Posted March 21, 2022 9:49 a.m. EDT
Updated March 21, 2022 9:51 a.m. EDT

— Deer have been leaping to their deaths in a northwest Pennsylvania town.

The residents working to save them say the animals plummet off a bypass.

"Recently, since we lived on the other side of the bypass, we've had 25 deer jump to their death in a populated area," said Bill Boylan. "That end of the bypass is probably more dangerous than any other area."

Boylan and other residents said they tried reaching out to the Pennsylvania state Department of Transportation, but they did not get the response they were hoping for.

"PennDOT apparently doesn't see the wisdom of putting maybe a diversion fence for the deer, or maybe some nets to catch all the debris that come off from the snowplows that plow it over," Boylan said. "We've contacted PennDOT on different occasions."

Without some sort of barrier, Boylan said the deer will most likely continue to jump.

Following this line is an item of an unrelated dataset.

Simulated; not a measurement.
{"formula": "NiRh2", "space_group": "P4/nmm", "property": "band gap", "method": {"name": "HSE06, without phonons or spin–orbit coupling", "program": "dft", "known_error": "In our tests HSE06 closed several narrow gaps, of up to 0.3 eV, and an optical one of 0.75 eV. A zero can also be false where the real crystal has a lower symmetry."}, "notes": ["The remaining notes are on the crystal's structure and ground state.", "r²SCAN can give a metal moments that are too large, or that the real one lacks, and can choose the wrong order."], "caution": "Some of these results are doubtful; see the notes after them.", "values": {"band_gap_eV": 0.0}, "structure": {"origin_choice": 2, "cell": {"a": 2.657, "c": 10.873}, "sites": [["Ni", "2c", 0.25, 0.25, 0.0737], ["Rh", "2c", 0.25, 0.25, 0.4121], ["Rh", "2c", 0.25, 0.25, 0.7645]], "relaxed_in": "r²SCAN", "starting_structure": "a calculated one from the Alexandria database"}, "ground_state": {"method": "r²SCAN", "program": "dft", "energy_above_hull_meV_per_atom": 34, "band_gap_eV": 0.0, "magnetic_order": "ferromagnetic", "kind_of_order_is_decided_in_this_method": false}, "notes_on_the_results": {"notes": ["Neither spin has a gap at the Fermi level in HSE06.", "HSE06's result is from a start with a U on the d or f orbitals (but none in the result), which ends 40 meV per atom below the usual start, with no atom moved.", "The moments change markedly in HSE06: one on Rh is 1.26 μB, against 0.01 μB in r²SCAN.", "In a metal a hybrid usually overstates the moments of d electrons, so the larger moment needn't be the right one.", "The remaining notes are on the crystal's structure and ground state.", "The magnetic order is undecided, since the lowest states are too close to rank with confidence."]}, "run_times": {"this_property": ["HSE06 single point with band energies, 2 runs (6 atoms, 200 k-points, bands at 8 k-points, spin-polarised): 21 to 36 s each on 16 vCPUs.", "HSE06 single point (6 atoms, 200 k-points, spin-polarised): 14 s on 16 vCPUs (AMD EPYC).", "Together these used 19 vCPU-minutes."]}}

"The deer could be very easily diverted, if they would put up a fence on the point of this hill," Boylan said. "They get frightened out onto the bypass. They panic. One jumps off, and they all leap off."

Julie Padasak also reached out to the state and regional game commissions, which pointed her to the DOT.

Padasak said she feels this could impact the hunting season in the region.

"All of them are does, and that could have been how many more deer are populating," she said. "If they wouldn't have died, they are the mothers to carry the baby deer."

With the warming weather, Padasak fears the bodies will start to stink.

"But they're literally jumping to death," she said. "And that, to me, looking at them, it's disturbing."

Tom Zurat, district executive with the Pennsylania DOT, said the state is looking into the problem.

"We started taking a look at it, trying to really determine where the deer are coming from. How are they ending up on that bridge is really the problem we've got to solve first before we can determine if there's anything we can do or not," Zurat said, adding that the DOT became aware of the deer only two weeks ago.

"I'd say over the next couple of weeks, we'll try to get a answer together, at least an idea of what's going on and what's causing the problem," he said. "We'll look into it and see if there is something we can do that involves the roadway ... so we can make it safer for the animals and obviously anybody that's a resident in that area."